Tuesday, February 17, 2009

Russian Through the Water

At my health club this afternoon, doing lap pool lengths with a kick board; guy in the lane next to me is swimming freestyle laps. Two large Russian woman ambled into the water like Slavic hippos and blocked both lanes. There was a brief game of aquatic chicken in which the freestyle guy, myself, and the Daughters of Muscovy all advanced on a collision course. But the women moved at the last second and I continued my workout, though wary now. Clearly the idea of a lap pool as a place of exercise, as opposed to drowning dissidents, seemed to have escaped them. They eventually went over to the hot tub and bobbed in front of other people's air jets. 

Big fat commies.


Troy said...

The whole concept of the "pool bounce" is completely foreign to me (and not in reference to your possibly Eastern European friends)...

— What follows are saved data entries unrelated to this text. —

First-principles data

Crystal; Space group; System; measured; Theory; Remark; Result
orthorhombic TaVWN3; Amm2; at 3 GPa; -; LAK; -; mean density of states in a window of roughly ±0.2 eV centred on E_F 0.416 states/eV per atom
triclinic ordered Hf0.75Zr0.25O2; P1; -; -; DFT (PBEsol); -; "a 5.091 angstrom; b-axis length 5.172 angstrom; c-axis length 5.258 angstrom; ρ 9.183 g/cm³; average distance from each atom to its closest neighbor 2.070 angstrom; shortest Zr nearest-neighbour distance 2.049 angstrom"
cubic CoSi; F-43m; -; -; WC; -; "mean density of states in a window of roughly ±0.2 eV centred on E_F 0.490 states/eV per atom; avg. Fermi velocity v_F 5.826 10⁵ m/s; E − E(P213) 1069 meV atom⁻¹"
hexagonal TaP; P-6m2; at 10 GPa; TaP (I41md) at ambient pressure: band gap = 0 eV (metallic, no gap); r2SCAN+rVV10; -; theoretical E_g 0.0 eV
Bi2CrIrO6; P4mm; on the lattice of Bi2CrCoO6; -; DFT (PBEsol); -; net magnetic moment μ 0.3 μB per atom
cubic Ba2NiWO6; Fm-3m; -; -; PBE0; -; net magnetic moment μ 0.2 μB per atom
monoclinic ordered PbSe0.875Te0.125; C2/m; -; -; MACE-MPA-0 (machine-learned potential); -; average volume per atom 31 Å³/atom
trigonal ordered GaAs0.5Sb0.5; P3m1; +3% biaxial strain in the (0001) plane; unstrained GaAs0.5Sb0.5 (alloy, F-43m): band gap = 0.81 eV; rSCAN; -; theoretical E_g 0.0 eV
monoclinic HfReSe4; P2/m; -; -; DFT (LDA); doubtful: it includes the strain energy of another functional's geometry; formation enthalpy -0.7 eV per atom
monoclinic Sn2Ge2SSe3; Pm; -3% biaxial strain in the (001) plane; -; rVV10; doubtful: the gap is so narrow that the bands may be crossed or inverted; theoretical lowest direct bandgap 0.484 eV
hexagonal TaTiC2; P63mc; at 5 GPa; -; DFT (PBEsol); -; average volume per atom 12 Å³/atom
wurtzite AlP; P63mc; at 4 GPa; AlP (zincblende, F-43m) at ambient pressure: smallest direct gap = 3.63 eV (at zone centre, extrapolated to 0 K); DFT (r2SCAN); -; theoretical lowest direct bandgap 3.037 eV
trigonal TaSiCSn; P3m1; -; -; rev-vdW-DF2; -; formation enthalpy 0.7 eV per atom
tetragonal In3GaAl2Sb6; P-4m2; +2% biaxial strain in the (001) plane, other dimensions held; -; DFT (PBEsol); -; lowest zone-center optical phonon frequency (negative if imaginary) 35.17 1/cm
rhombohedral ordered CdSe0.5Te0.5; R-3m; -; -; MACE-MPA-0 (machine-learned potential); doubtful: it includes the strain energy of another functional's geometry; E − E(P4/nmm) 0.72 meV atom⁻¹
orthorhombic ordered Sn0.25Ge0.75O2; Cmmm; +1.2% uniaxial strain along [010]; -; DFT (PBEsol); -; "hole effective mass m_h* harmonically averaged over directions 1.372 m0; strain energy E_s 1.671 meV atom⁻¹; uniaxial stress σ (positive in tension) 4.682 GPa"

I usually stare at them through the glass as I run on the treadmill and wonder just how their slow wade through the shallow end of the pool, usually in a white tank top wife beater shirt, ears flapping as they spit water from their snouts, is beneficial to their health. It's sort of like the folks I see on the elliptical machines that take about one step per minute, what's the point?

In other news, my comment verification word to comment today is "fookel"... I quite like that one.

Kiley said...

Kind of reminds me of the frustration of 4 walkers abreat at the start of a race.

Your experience sounds unnerving. A shade less traumatizing than a aquatic fecal incident.

John P. McCann said...

Isn't that how you say Hugh Down's name in Pashtun?

John P. McCann said...


You've given me scary thoughts with that afi reference.